Why dismantling a demonstration isn’t the same as dismantling an argument
The space that exists between the sides of the abortion debate is one that has never been easy to navigate. Every individual story and circumstance raises new questions as to where the balance lies in Canadian law. However, after the events of the demonstration led by Youth Protecting Youth on Nov. 16, my mind is left overridden with questions surprisingly unrelated to abortion: When did we stop listening to one another? And when did we become so cemented in our opinions that we let the conversation die?
As students were returning from reading break, they were met with thousands of small pink and blue flags littering the Quad lawn. The display was held to protest the fact that Canada presently has no restrictive abortion laws. (In 1988, the federal Supreme Court ruled previous laws on abortions unconstitutional. The law, which restricted the circumstances in which a person could choose to have an abortion, violated the right to security of person under section 7 of the Canadian Charter of Rights and Freedoms.) The demonstration didn’t endure the heat from counter protesters who uprooted the flags from the ground. Social media was laden with polarizing and repetitive comments.
Due to the demise of the demonstration, the issue of free speech on university campuses has arisen once again. When we come up against hot button issues such as abortion, intense emotions naturally start to brew within us all — emotions that can lead us all to act in ways that surpass passionate and head towards uncivilized.
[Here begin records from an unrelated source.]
Simulation summary

formula  method  remark  result
Mn_1 on clean AlN(10-10)  transition-state theory on r²SCAN+rVV10  this method missed its lab check on barriers  hopping rate per path in the easiest direction at 25 °C 3.4e+06 s⁻¹; hopping rate per path in the easiest direction at 100 °C 5.1e+07 s⁻¹; hopping rate per path in the easiest direction at 250 °C 1.1e+09 s⁻¹; hopping rate per path in the easiest direction at 400 °C 6.4e+09 s⁻¹
single Mo adatom on Ru(0001) with 0.25 ML Sn substituted into the top layer  transition-state theory on r²SCAN+rVV10 with PBEsol's prefactor  not checked against measurements; the slab's magnetism may be an artefact; the added element's arrangement is assumed  hopping rate per path in the easiest direction at 25 °C 4.1e-16 s⁻¹; hopping rate per path in the easiest direction at 100 °C 1.7e-10 s⁻¹; hopping rate per path in the easiest direction at 250 °C 0.00040 s⁻¹; hopping rate per path in the easiest direction at 400 °C 1.4 s⁻¹
single molybdenum adatom on copper (100) subjected to 3% in-plane biaxial compression  transition-state theory on PBEsol with r²SCAN+rVV10's prefactor  not checked against measurements  hopping rate per path in the easiest direction at 25 °C 7500 s⁻¹; hopping rate per path in the easiest direction at 100 °C 390000 s⁻¹; hopping rate per path in the easiest direction at 250 °C 3.5e+07 s⁻¹; hopping rate per path in the easiest direction at 400 °C 4.2e+08 s⁻¹
one adsorbed Re atom on an W(110) substrate  transition-state theory on PBEsol with r²SCAN+rVV10's prefactor  the same calculation in r2SCAN+rVV10 missed its lab check on barriers  hopping rate per path in the easiest direction at 25 °C 3e-06 s⁻¹; hopping rate per path in the easiest direction at 100 °C 0.011 s⁻¹; hopping rate per path in the easiest direction at 250 °C 120 s⁻¹; hopping rate per path in the easiest direction at 400 °C 22000 s⁻¹
one adsorbed Ti atom on an Mo(110) substrate  transition-state theory on RPBE with r²SCAN+rVV10's prefactor  the same calculation in r2SCAN+rVV10 missed its lab check on barriers  hopping rate per path in the easiest direction at 25 °C 8.2e+06 s⁻¹; hopping rate per path in the easiest direction at 100 °C 1.1e+08 s⁻¹; hopping rate per path in the easiest direction at 250 °C 2e+09 s⁻¹; hopping rate per path in the easiest direction at 400 °C 1e+10 s⁻¹
single Cu adatom on Ta(110) with 0.25 ML Mg substituted into the top layer  transition-state theory on RPBE with r²SCAN+rVV10's prefactor  not checked against measurements; the added element's arrangement is assumed  hopping rate per path in the easiest direction at 25 °C 8.4 s⁻¹; hopping rate per path in the easiest direction at 100 °C 1700 s⁻¹; hopping rate per path in the easiest direction at 250 °C 740000 s⁻¹; hopping rate per path in the easiest direction at 400 °C 2.2e+07 s⁻¹
Co adatom on Co(0001), ε_biax = −1.5%  transition-state theory on RPBE  not checked against measurements  hopping rate per path in the easiest direction at 25 °C 2.3e+10 s⁻¹; hopping rate per path in the easiest direction at 100 °C 5.9e+10 s⁻¹
one adsorbed Au atom on an Pt(111) substrate  transition-state theory on RPBE with r²SCAN+rVV10's prefactor  the same calculation in r2SCAN+rVV10 missed its lab check on barriers; only a scale, as the barrier is under 3 kT  hopping rate per path in the easiest direction at 400 °C 7.8e+10 s⁻¹
one adsorbed rhodium atom on the (111) surface of Rh  transition-state theory on RPBE with PBEsol's prefactor  the same calculation in r2SCAN+rVV10 missed its lab check on barriers; functionals disagree on its spin; only a scale, as the barrier is under 3 kT  hopping rate per path in the easiest direction at 250 °C 1.3e+11 s⁻¹; hopping rate per path in the easiest direction at 400 °C 2.4e+11 s⁻¹
one Ir adatom on Ir(111) with substitutional Ni at x = 0.25 in the first atomic layer  transition-state theory on RPBE with PBEsol's prefactor  not checked against measurements; the added element's arrangement is assumed  hopping rate per path in the easiest direction at 25 °C 2.6 s⁻¹; hopping rate per path in the easiest direction at 100 °C 690 s⁻¹; hopping rate per path in the easiest direction at 250 °C 390000 s⁻¹; hopping rate per path in the easiest direction at 400 °C 1.3e+07 s⁻¹
single Mn atom adsorbed on the bare (001) surface of W2N in the tetragonal β-Mo2N structure  transition-state theory on RPBE with rev-vdW-DF2's prefactor  the same calculation in r2SCAN+rVV10 missed its lab check on barriers; the adatom is metastable, as it's lower once it enters or rearranges the surface; the surface is metastable, as it has a lower form  hopping rate per path in the easiest direction at 25 °C 1000 s⁻¹; hopping rate per path in the easiest direction at 100 °C 82000 s⁻¹; hopping rate per path in the easiest direction at 250 °C 1.3e+07 s⁻¹; hopping rate per path in the easiest direction at 400 °C 2.1e+08 s⁻¹
a single Bi adatom on Ag(111)  transition-state theory on r²SCAN+rVV10  this method missed its lab check on barriers; only a scale, as the barrier is under 3 kT  hopping rate per path in the easiest direction at 25 °C 1.3e+11 s⁻¹; hopping rate per path in the easiest direction at 100 °C 2e+11 s⁻¹; hopping rate per path in the easiest direction at 250 °C 3.3e+11 s⁻¹; hopping rate per path in the easiest direction at 400 °C 4.4e+11 s⁻¹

These kinds of behaviour have been exhibited by both sides of the debate on a loop. It was witnessed at a 2012 choice chain demonstration, where graphic images of aborted fetuses were held up in an effort to shame women for their choices. It was witnessed again at a 2014 UVic-hosted debate on abortion, where pro-choice hecklers shouted explicit messages in an effort to drown out the voice of a pro-life speaker. And yet again, we as a student body have arrived at the same place, trying to navigate this uncharted territory using the same tired “protest, counterprotest” approach that has been proven time and time again to be completely ineffective.
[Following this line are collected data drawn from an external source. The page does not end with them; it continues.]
Computed values

Within DFT-PBEsol, Sc2HfNbGe2 [P-4m2] (remark: without LO-TO splitting) is found to have a highest-frequency Γ mode without LO–TO splitting of 249 cm^-1.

Calculated properties

Crystal & Space group & System & experiment & Method & Remark & Result \\
\hline
LiSbSe₂ & R-3m & - & - & r2SCAN & - & CBM effective mass 0.20 m₀ \\
A15 Mo3Si & Pm-3n & - & density = 8.9 g/cm³ (A15), a = 4.888 Å (A15) & PBE & - & ρ 8.866 g/cc; average nearest-neighbour interatomic distance 2.527 Å; unit-cell parameter a 4.910 Å; ⟨d⟩ from the Mo site to its 14 NNs 2.853 Å \\
ordered W₀.₅Mo₀.₅C & Pmm2 & uniaxial strain ε = +1.6% along [010] & - & PBE & - & average volume per atom 10.5 Å^3/atom \\
SnBiSbSe₄ & R3m & - & - & r2SCAN+rVV10 & - & density of states within about 0.2 eV of the Fermi energy 0.350 states/eV per atom \\
ordered CsCl₀.₂₅Br₀.₇₅ & Cmmm & biaxially strained by -0.5% in the (001) plane & - & PET-MAD-S 1.6 (machine-learned potential) & - & average volume per atom 38.8 Å^3/atom \\
In2AlGaS6 & P1 & - & - & r2SCAN & doubtful & directionally averaged hole effective mass (harmonic mean) 1.024 m₀ \\
B3 AlP & - & - & - & PET-OMat-S (machine-learned potential) & - & average volume per atom 20.9 Å^3/atom \\
Janus SnSSe & - & - & - & LDA & - & average volume per atom 23.0 Å^3/atom \\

As we are all here for the common goal of educating ourselves and broadening our worldviews, I have to pause and question why we choose to place those destructive emotions at the forefront of our decision making. This issue incites anger because the two groups at stake — women and children — are pitted against each other. Whose rights take precedence? In regards to the actions of the counter protesters, I wonder if the all-consuming fear of allowing hate at school campuses has somehow caused a similar hate to develop inside ourselves instead: a deeply burning hate towards opinions that differ from our own.
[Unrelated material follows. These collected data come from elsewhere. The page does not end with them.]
Simulation summary

With PBEsol ΔSCF on r2SCAN geometries, we obtain for the Li–vacancy complex (Li_Zn–V_O) in IGZO (P2/m) (Ga and Zn ordered in rows, charge -1, on the O site with 1 Zn at 1.98 Å and 3 In at 2.15 to 2.17 Å, atom: Li with 4 O at 1.92 to 2.05 Å, part of the defect) (remark: such values missed their lab check, which had only other elements) a ΔE_B(Li 1s) relative to Li_Zn (q = -1) of 0.27 eV.
With r2SCAN, we obtain for a Mo dopant on a Zr site (Mo_Zr) in zirconium diboride (P6/mmm) a Bader charge on Mo of 0.89 e, a Mo magnetic moment of 0.0 μ_B, a defect relaxation volume of -5.4 Å3, a minimum Mo-B distance of 2.52 angstrom and a minimum Mo-Zr distance of 3.15 angstrom.
With r2SCAN, we obtain for Al substituting for W at the (112)[1-10] symmetric tilt grain boundary in C11b WSi2 (substituting on the most open W site, one solute atom per 0.82 nm²) (remark: not checked against measurements) a segregation energy from substitutional solution in the WSi₂ bulk (negative when the solute is bound) of -1.60 eV.
With r2SCAN, we obtain for a Ga atom (bonded to 4 O; 3.70 Å from the defect) at an O vacancy (charge 0; the missing O was bonded to 2 Ga and 2 Zn; nearest metals Ga at 1.4 Å, Ga at 1.6 Å, Zn at 2.1 Å, Zn at 2.6 Å and Ga at 3.4 Å) in amorphous Ga-Zn oxide (Ga:Zn = 2:1) (remark: not checked against measurements; a learned potential made the glass; with the core hole its sign may differ) a ΔE_B(Ga 1s, initial state) with respect to the pristine-film Ga average of 0.04 eV and an initial-state chemical shift of the Ga 1s XPS binding energy from the same atom's defect-free value of 0.10 eV.
Calculations on the reaction [C2H5O]* + Hf(NMe2)4 → NMe2* + [C2H5O]Hf(NMe2)3 (Hf(NMe2)4 = tetrakis(dimethylamido)hafnium) at a full inhibitor layer of ethanol (bound by EtOH + OH* → C2H5O* + H2O; 4.5 per nm²), less one molecule per cell, on hydroxylated m-ZrO₂(1̄11) slab carrying 4.5 bridging OH per nm² (1.33 nm² supercell, gas pressure 10 Pa) with transition-state theory on r2SCAN+rVV10 (remark: not checked against measurements; a higher saddle may lie on the way; no saddle was found; the products lie above the transition state; with estimated vibrations) yield a common logarithm of the net per-site reaction rate in s⁻¹ at 150 °C, competition from other reactions ignored of -20.6, a common logarithm of the net per-site reaction rate in s⁻¹ at 250 °C, competition from other reactions ignored of -16.1 and a common logarithm of the net per-site reaction rate in s⁻¹ at 350 °C, competition from other reactions ignored of -13.0.
With a collision-limit estimate on r2SCAN-D4//PBE0-D3(BJ), we obtain for the gas-phase reaction TiCp2H2 → TiCp2H + H (remark: not checked against measurements) a log10 of an upper bound on the high-pressure rate constant in s⁻¹ at 200 °C of -8.5, a log10 of an upper bound on the high-pressure rate constant in s⁻¹ at 300 °C of -4.2 and a log10 of an upper bound on the high-pressure rate constant in s⁻¹ at 400 °C of -1.1.
With a mean-field microkinetic model on rev-vdW-DF2 (worse than guessing on published processes), we obtain for a thermal ALD recipe for PtSi (pulse order: PtCl₂(CO)₂, SiH₃N(CH₃)₂) on PtSi(011) with Si surface termination (b < a < c cell) (doses: 10 Pa for 2 s then 100 Pa for 10 s, with 5 s purges) (remark: this model missed its lab check; growth from the precursor alone may be false; the model has no sink for the precursor's carbon, so any that stays limits growth; some by-products' volatility is assumed; saturation is unsure, as dense layers rebuild the surface; a dose's limit may be the assumed depth at some temperatures) a lower limit of the ALD temperature window (scanned from 50 to 400 °C) of 325 °C.
Calculations on interstitial W (Wᵢ) diffusion in molybdenum mononitride (Pnma) (axes b < c < a) with optB86b-vdW on r2SCAN geometries (remark: not checked against measurements; the perfect host can distort, which makes this less sure) yield a migration energy along [010] of 2.45 eV, a barrier to long-range 3D migration of 2.62 eV, a solution energy at the highest saddle point, relative to bulk W of 11.06 eV, a true interstitial energy above the ground-state configuration on a host lattice site of 0.29 eV and an activation energy for migration as a true interstitial, with no stop on a host atom's site of 2.59 eV.
Calculations on W diffusing by the vacancy mechanism in dititanium nitride (P4₂/mnm) (substitutional on the Ti site, paired with V_Ti) with r2SCAN (remark: not checked against measurements) yield a binding energy of the solute–vacancy pair (positive values mean binding) of 0.29 eV.
Calculations on the reaction HfCp(NMe2)3 → C11H22HfN3* + H* (by C-H scission; HfCp(NMe2)3 = (cyclopentadienyl)tris(dimethylamido)hafnium) at a full inhibitor layer of methanesulfonic acid (bound by MeSO3H → CH3SO3* + ½ H2; 6.1 per nm²) on bare W(110) (1.48 nm² cell, gas at 10 Pa) with transition-state theory on optB88-vdW//r2SCAN+rVV10 (remark: not checked against measurements; a product has no bond to the surface, and might desorb; an inhibitor lifts off the surface, over an unknown barrier; an unconfirmed saddle; includes a rearrangement of the surface; the inhibitors move aside, over an unknown barrier; with estimated vibrations) yield a log k_b (base 10, backward reaction, s⁻¹) at 250 °C of 5.5.
Calculations on an O atom (bonded to 4 In; 3.47 Å from the defect) at an O vacancy (charge +2; the missing O was bonded to 3 In and 1 Ga; nearest metals In at 2.2 Å, Ga at 2.3 Å, In at 2.3 Å, In at 2.8 Å and Ga at 3.1 Å) in amorphous In-Ga-O with In:Ga = 3:1 with LAK on r2SCAN geometries (remark: such values missed their lab check; a learned potential made the glass; the sign means little, as η is near 1) yield a C_Q(¹⁷O) of -3.39 MHz.
With BEEF-vdW on rev-vdW-DF2 geometries, we obtain for an ordered monolayer of the thiol C18H38S (R-SH → RS* + ½ H2, R = octadecyl) on Cu(111) (clean surface) (remark: this kind of calculation missed its lab check; without the metal adatoms that real thiolates bind) a coverage Γ of lowest E per molecule (tested at 3.64, 4.55 and 5.21) of 4.55 molecules/nm².
Calculations on the surface step CH₃C(C)C(CH₂)CH₃* + O* → CH₃C(CH₂)C(C)CH₂* + OH* on the (101̄5) face of ruthenium with harmonic transition-state theory on r2SCAN+rVV10//rev-vdW-DF2 (remark: the same calculation in rev-vdW-DF2 missed its lab check on barriers) yield a 200 °C forward rate constant per site at unit coverages, log10(k/s⁻¹) of -2.0, a 300 °C forward rate constant per site at unit coverages, log10(k/s⁻¹) of 0.6, a 400 °C forward rate constant per site at unit coverages, log10(k/s⁻¹) of 2.4 and a log₁₀(k_−1/s⁻¹), reverse step, per site with θ = 1 for each reacting adsorbate, T = 300 °C of 0.3.
Calculations on the alloy Cu₀.₆₆₇Zn₀.₃₃₃ with atoms randomly distributed on an fcc lattice with r2SCAN yield an average Bader charge of Cu of -0.08 e and an average Bader charge of Zn of 0.15 e.
Calculations on rock salt GaN with Mg on 12.5% of the cation sites and Si on 12.5% of the cation sites (stress-free, one quasi-random Ga36Mg6Si6N48 cell) with PBEsol (remark: not checked against measurements) yield a unit-cell parameter a of 4.200 angstrom.
Calculations on N trapped at a vacancy in Nb (Im-3m) (vacancies in equilibrium, under 1 bar each of NH3 and H2, if no compound forms) with r2SCAN (remark: not checked against measurements) yield a log10 of the equilibrium concentration of dissolved N in atoms per host atom at 100 °C of -2.3.
Calculations on the etch step (*Si)2Ge(OH)2 + H2O(g) + H2O(g) → (*Si)Ge(OH)3 + *SiH + H2O(g) (H2O breaking the Ge-Si back bond, with a second H2O as the proton's relay; once the site has reacted with 1 H2O) on H-terminated Si₀.₅Ge₀.₅(100)-(2×1) with one H per dimer atom (Ge site, starting coordination 2 O (1.79, 1.81 Å) + 2 Si (2.40, 2.41 Å), rupture of the 2.40 Å bond, lateral cell area 1.22 nm²) with r2SCAN+rVV10 (remark: one random arrangement of the alloy) yield a Ge-O distance at the transition state (a bond that the reaction forms) of 1.85 Å, a O-H distance at the transition state (a bond that the reaction forms) of 1.06 Å, a Si-H distance at the transition state (a bond that the reaction forms) of 1.95 Å, a O-H distance at the transition state (a bond that the reaction breaks, shorter of two) of 1.15 Å, a O-H distance at the transition state (a bond that the reaction breaks, longer of two) of 1.44 Å and a germanium–silicon separation in the transition state for the bond that breaks of 3.69 angstrom.
With r2SCAN + Boltzmann transport, we obtain for hcp Ru(0001) under a monolayer of hexagonal BN (periodic surface cell of 101 Å²) (remark: this method missed its lab check) a 1 − p, with p the Fuchs specularity parameter (0 for specular reflection) of 0.038 and a Δρ·d per surface, thick-film limit of 0.27 μΩ cm nm.
With ωB97M-V//PBE0-D3(BJ), we obtain for the gas-phase reaction Si(OMe)3(OiPr) → Si(OMe)2(OiPr) + OMe (remark: not checked against measurements) a bond dissociation enthalpy (BDE) at 298 K of 521.2 kJ mol⁻¹, a reaction Gibbs free energy at 298 K and 1 bar of 466 kJ mol⁻¹, a reaction Gibbs free energy at 500 K and 1 bar of 427 kJ mol⁻¹ and a reaction Gibbs free energy at 700 K and 1 bar of 389 kJ mol⁻¹.
With r2SCAN-D4/SMD//B3LYP-D4, we obtain for the aqueous reaction HCl + Si(OH)2(OSiH3)2 → SiH3(OH) + SiCl(OH)2(OSiH3) (undissociated molecules at 1 mol/L in pure water, no explicit solvent) (remark: checked against only a few measurements) a Gibbs free energy of reaction at 25 °C of 16.8 kJ mol⁻¹.
Calculations on the reaction Si-H + H2 → Si-H + H2 of one molecule with one Si-H bond in a-SiC:H (42 at.% H, Si₄₀C₄₄H₆₀) (one bond (1.48 Å) selected as representative, nearest neighbors of the attacked Si: H 1.48 Å, C 1.85 Å, C 1.87 Å, C 1.89 Å, leaving H bonded to 1 Si) with transition-state theory on r2SCAN+rVV10 (remark: not checked against measurements; the glass is a bond-switching model; other bonds change too; no tunnelling or back reaction) yield a log₁₀(k_0/s⁻¹) at 900 °C, with the zero-point term absorbed into the prefactor k_0 of 10.2.
With transition-state theory on ωB97M-V//PBE0-D3(BJ), we obtain for the gas-phase reaction Si(OEt)4 + H2S → Si(OEt)3(SH) + EtOH (remark: not checked against measurements; the barrier from the reactants' complex may be much higher) a log10 of the reaction frequency per molecule (s⁻¹) in 100 Pa of co-reactant at 200 °C of -12.1, a log10 of the reaction frequency per molecule (s⁻¹) in 100 Pa of co-reactant at 300 °C of -9.7 and a log10 of the reaction frequency per molecule (s⁻¹) in 100 Pa of co-reactant at 400 °C of -8.0.
With HSE06, we obtain for the O vacancy (V_O) in monoclinic hafnium oxide (lowest-energy structure taken separately for each charge) (remark: not checked against measurements) a formation energy change ΔE_form of the defect in charge state 0 for a -1.5% hydrostatic change in cell volume of -30 meV, a formation energy change ΔE_form of the defect in charge state 0 for a +1.5% hydrostatic change in cell volume of 20 meV, a strain-induced shift in formation energy under -2% in-plane biaxial strain on (001), charge state q = 0 of -45 meV, a strain-induced shift in formation energy under +2% in-plane biaxial strain on (001), charge state q = 0 of -16 meV, a strain-induced shift in formation energy for charge state q = 0, uniaxial stress along [100], ε = -1% of -4 meV and a strain-induced shift in formation energy for charge state q = 0, uniaxial stress along [100], ε = +1% of 0 meV.
Calculations on gaseous Ti(GeH3)Cl3 (name: trichloro(germyl)titanium) with B2GP-PLYP-D3(BJ)//ωB97X-D3(BJ) (remark: not checked against measurements) yield an ionization energy without geometry relaxation of 9.57 eV, an adiabatic ionization energy (rearranged cation) of 8.26 eV, a vertical electron affinity (VEA) of 1.98 eV, an adiabatic electron affinity of 2.55 eV and an anion VDE of 2.93 eV.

This age old debate isn’t about an answer. It isn’t enough anymore just to be “right.” You have to prove arguments illogical, and to do so one must roll up their sleeves and wrestle the conversation to the ground. But stating an opinion, no matter how loud, will not incite change, because you cannot deafen an ideology with shear volume. This is true, whether you comment on a Facebook post, or show up in the flesh demanding justice. To have this open dialogue, we must individually listen, dissect every word, and demand and provide factual evidence that drives whatever argument we choose to make. As a cohesive student body, we must defend the universal right to engage in conversation, no matter what the issue.
Moving forward, with all of this in mind, we have to respectfully keep the dialogue alive — no matter if we uncover an answer or not. And maybe that is the point. Universities are supposed to be huge grey areas. They are a place of intellectual sanctuary, where we are meant to question and explore our beliefs. The very freedom we are so desperately fighting for others to obtain is what the walls of this institution are built from.
What a privilege that is for us all to possess.